According to Boudreau and Ramstad (2007), human resources refer to the individuals who implement organizational duties with the aim of enhancing the achievement of its goals and objectives. In most cases, an organization is made up of three chief assets, which facilitates the organization`s capabilities of producing goods and services. These assets include intangible, physical and financial assets. The intangible assets comprises of the goodwill, intellectual capital (process technology, product designs, and product patents), and human resource. Nevertheless, human resource is not only the most valuable intangible asset, but also the most important asset (out of the three major asset) an organization. This paper pays high attention to an argument that supports this rationale.

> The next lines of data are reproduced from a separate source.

H 5.491 7.304 19.319
H 3.216 0.445 19.351
H 10.221 0.459 19.38
H 10.292 2.254 19.352
H 9.343 6.061 19.402
H 3.719 7.072 19.489
H 4.996 0.448 19.592
H 7.847 3.394 19.623
H 1.037 4.086 19.624
H -0.882 6.165 19.623

A slab (C8H24Mo72N36O8), relaxed in rev-vdW-DF2 with the first 72 atoms held:
148
Lattice="12.0037 0 0 -3.0009 9.0027 0 0 0 27.5" pbc="T T F"
Mo 1.511 1.5 6
Mo 7.512 1.5 6
Mo -1.49 4.501 6
Mo 4.511 4.501 6
Mo 1.51 7.502 6
Mo 7.512 7.502 6
N 0.01 0 6.094
N 6.012 0 6.094
N 3.011 3.001 6.094
N 9.013 3.001 6.094
N 0.01 6.002 6.094
N 6.012 6.002 6.094
Mo 4.511 1.5 6.189
Mo 10.513 1.5 6.189
Mo 1.511 4.501 6.189
Mo 7.512 4.501 6.189
Mo -1.49 7.502 6.189
Mo 4.511 7.502 6.189
Mo 3.011 0 7.997
Mo 9.013 0 7.997
Mo 0.01 3.001 7.997
Mo 6.012 3.001 7.997
Mo 3.011 6.002 7.997
Mo 9.013 6.002 7.997
N 1.511 1.5 8.091
N 7.512 1.5 8.091
N -1.49 4.501 8.091
N 4.511 4.501 8.091
N 1.51 7.502 8.091
N 7.512 7.502 8.091
Mo 0.01 0 8.185
Mo 6.012 0 8.185
Mo 3.011 3.001 8.185
Mo 9.013 3.001 8.185
Mo 0.01 6.002 8.185
Mo 6.012 6.002 8.185
Mo 4.511 1.5 9.993
Mo 10.513 1.5 9.993
Mo 1.511 4.501 9.993
Mo 7.512 4.501 9.993
Mo -1.49 7.502 9.993
Mo 4.511 7.502 9.993
N 3.011 0 10.088
N 9.013 0 10.088
N 0.01 3.001 10.088
N 6.012 3.001 10.088
N 3.011 6.002 10.088
N 9.013 6.002 10.088
Mo 1.511 1.5 10.182
Mo 7.512 1.5 10.182
Mo -1.49 4.501 10.182
Mo 4.511 4.501 10.182
Mo 1.51 7.502 10.182
Mo 7.512 7.502 10.182
Mo 0.01 0 11.99
Mo 6.012 0 11.99
Mo 3.011 3.001 11.99
Mo 9.013 3.001 11.99
Mo 0.01 6.002 11.99
Mo 6.012 6.002 11.99
N 4.511 1.5 12.084
N 10.513 1.5 12.084
N 1.511 4.501 12.084
N 7.512 4.501 12.084
N -1.49 7.502 12.084
N 4.511 7.502 12.084
Mo 3.011 0 12.178
Mo 9.013 0 12.178
Mo 0.01 3.001 12.178
Mo 6.012 3.001 12.178
Mo 3.011 6.002 12.178
Mo 9.013 6.002 12.178
N 3.012 3.008 14.03
N 8.996 2.984 14.02
Mo 10.49 4.487 14.044
N 0.007 5.999 14.032
N 2.987 8.986 14.049
N 0.019 0.005 14.117
Mo 1.481 1.488 14.097
Mo 7.484 1.495 14.098
N 6.01 6.005 14.12
Mo 7.511 7.515 14.133
Mo 4.5 1.457 14.248
Mo 10.482 1.492 14.235
Mo 1.497 4.428 14.23
Mo 4.509 4.485 14.169
Mo 7.499 4.463 14.23
Mo -1.495 7.467 14.227
Mo 1.478 7.504 14.18
Mo 4.48 7.491 14.227
Mo 9.107 0.048 15.946
Mo 9.064 6.116 15.925
Mo 3.027 0.091 16.005
Mo 0.071 3.097 15.963
Mo 6.095 3.101 15.992
Mo 3.111 6.066 15.964
Mo 2.973 2.736 16.08
Mo 9.024 2.965 16.128
N 10.45 4.532 16.112
Mo 0.121 5.851 16.064
N 1.285 1.379 16.192
N 7.493 1.473 16.199
N 4.281 4.263 16.248
Mo 5.773 5.753 16.185
N 7.265 7.257 16.175
Mo 8.78 8.752 16.181
Mo 2.975 8.982 16.186
N 1.467 7.469 16.317
O 4.367 6.609 17.596
O 10.367 0.431 17.659
O 3.44 1.479 17.7
O 6.335 4.429 17.736
O 0.414 4.528 17.68
O 9.346 7.284 17.691
O 9.109 2.893 18.039
O 5.943 0.088 18.103
H -0.649 7.441 18.285
H 2.332 4.316 18.489
H 8.099 5.115 18.636
H 7.369 1.477 18.723
C -1.669 7.266 18.697
C 1.289 4.538 18.786
H 7.092 7.691 18.788
C 7.111 4.697 18.89
C 7.139 8.788 18.902
C 6.387 1.063 19.013
H 1.784 1.362 18.973
C 2.891 1.409 19
H 10.876 2.486 19.019
H 10.39 4.203 19.009
C 4.175 6.409 18.983
H 5.662 1.898 19.061
C 10.009 3.17 19.073
H 4.202 5.335 19.245
H -1.67 6.289 19.211
H 9.19 0.154 19.326
H 1.274 5.53 19.272
H 3.206 6.843 19.275
H -1.879 8.055 19.44
H 3.278 0.51 19.51
H 0.965 3.778 19.521
H 7.258 3.772 19.466
H 6.576 5.426 19.522
H 4.967 6.933 19.544
H 10.956 0.028 19.606
H 3.19 2.298 19.584
H 6.463 0.611 20.02
H 9.507 3.024 20.048

A slab (C8H24Mo72N36O8), relaxed in rev-vdW-DF2 with the first 72 atoms held:
148
Lattice="12.0037 0 0 -3.0009 9.0027 0 0 0 27.5" pbc="T T F"
Mo 1.511 1.5 6
Mo 7.512 1.5 6
Mo -1.49 4.501 6
Mo 4.511 4.501 6
Mo 1.51 7.502 6
Mo 7.512 7.502 6
N 0.01 0 6.094
N 6.012 0 6.094
N 3.011 3.001 6.094
N 9.013 3.001 6.094
N 0.01 6.002 6.094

In this globalized world, the importance of employee has been constantly being emphasized by organizations. In addition, since the contemporary workforce is turning more diverse and most organizations are working tirelessly in order to maximize the benefits of the differences in employees, most organizational leaders are changing from being side-line players to front-line players. Most organizations are relying on its human resources in order to organizational duties are implemented effectively, efficiently, and upon the set period. This means that the core competences of employees contribute greatly in differentiating an organization from its competitors. The core competences of employees and the ability of an organization to nurture them, enables the organization to attain a sustained competitive advantage. Pfeffer (1994) suggests that embracing occasional training of employees does not only increase the organization`s potential of achieving its goals and objective, but also increases its chances of achieving technological innovations, high rates of employees` retention, and developing the ability of employees to maintain their competitiveness focus in the global market.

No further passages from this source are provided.